Ominous thunder, bouts of mad cackling, and pristine white lab coats? Looks like someone has been running an experiment around here. Once the deed is done, though, and all the protesting villagers go home, we still need to analyze the results.
Consider this experiment: we took 10 cats, snuck up behind them, and scared them to see how high they would jump. Don't worry; even if we scare the life out of them, they still have 8 lives left. We used two different ways of scaring them. One was the classic "BOO," while the other was to break out into yodeling.
We want to know if there is a difference between these two methods, or if they are equally effective. In statistical terms, is there a statistical difference between the average height of the jumps of the two groups?
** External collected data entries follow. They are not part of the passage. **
First-principles data

Compound & Space group & System & Method & Remark & Result \\
\hline
barium strontium oxide (Ba2Sr2O3) & Cmm2 & - & DFT-r2SCAN & - & bulk elastic modulus 39 GPa \\
Ga3In4P6As & Cm & neutral indium monovacancy (site 2 of 4), 42-atom supercell, elemental reference states & DFT-HSE06 & doubtful: it includes the strain energy of another functional's geometry & formation enthalpy 3.4 eV \\
RhCoCu2Al6 & P3m1 & Fe substituting for Al (next to 6 Al, 1 Co, 1 Cu and 3 Rh), 1 in 18 & DFT-PBEsol & - & a-axis lattice constant 4.066 Å; c 10.01 Å; avg. dopant–NN distance (11 neighbors) 2.701 Å; relative change in mean atomic volume -0.425 % \\
Rb2Se5 & C2/m & - & DFT (LDA) & - & calculated smallest valence-to-conduction band gap at the same k-point 0.971 eV \\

The key word is "difference," as in subtraction. We can make a null hypothesis that there is no difference between the groups. (Avg. 1 – Avg. 2) = 0. Another way to put that is that the two sample means are equal: Avg. 1 = Avg. 2.
Calling this a null hypothesis makes us think about creating a sampling distribution. Then we could compare our result to the distribution to see how typical it is. Now wouldn't that be nice?
The problem, though, is that we don't have a pre-defined idea, like coin flipping, that we can use to simulate the results under the null hypothesis. Are we doomed to never knowing the best way to spook a cat? No way. We'll use the data we already have to create a sampling distribution instead.
Boo (inches) | Yodel (inches) |
7 | 4 |
8 | 2 |
11 | 6 |
9 | 7 |
14 | 11 |
The average height jumped by the "Boo" group is 9.8 inches, while the cats that were yodeled at only jumped 6 inches on average. The difference is 3.8 inches. That seems like a lot, especially for cats, but we have to remember that these results come from sampling two larger populations. One is the "cats scared by saying Boo" population, and the other is the "cats scared by yodeling" population.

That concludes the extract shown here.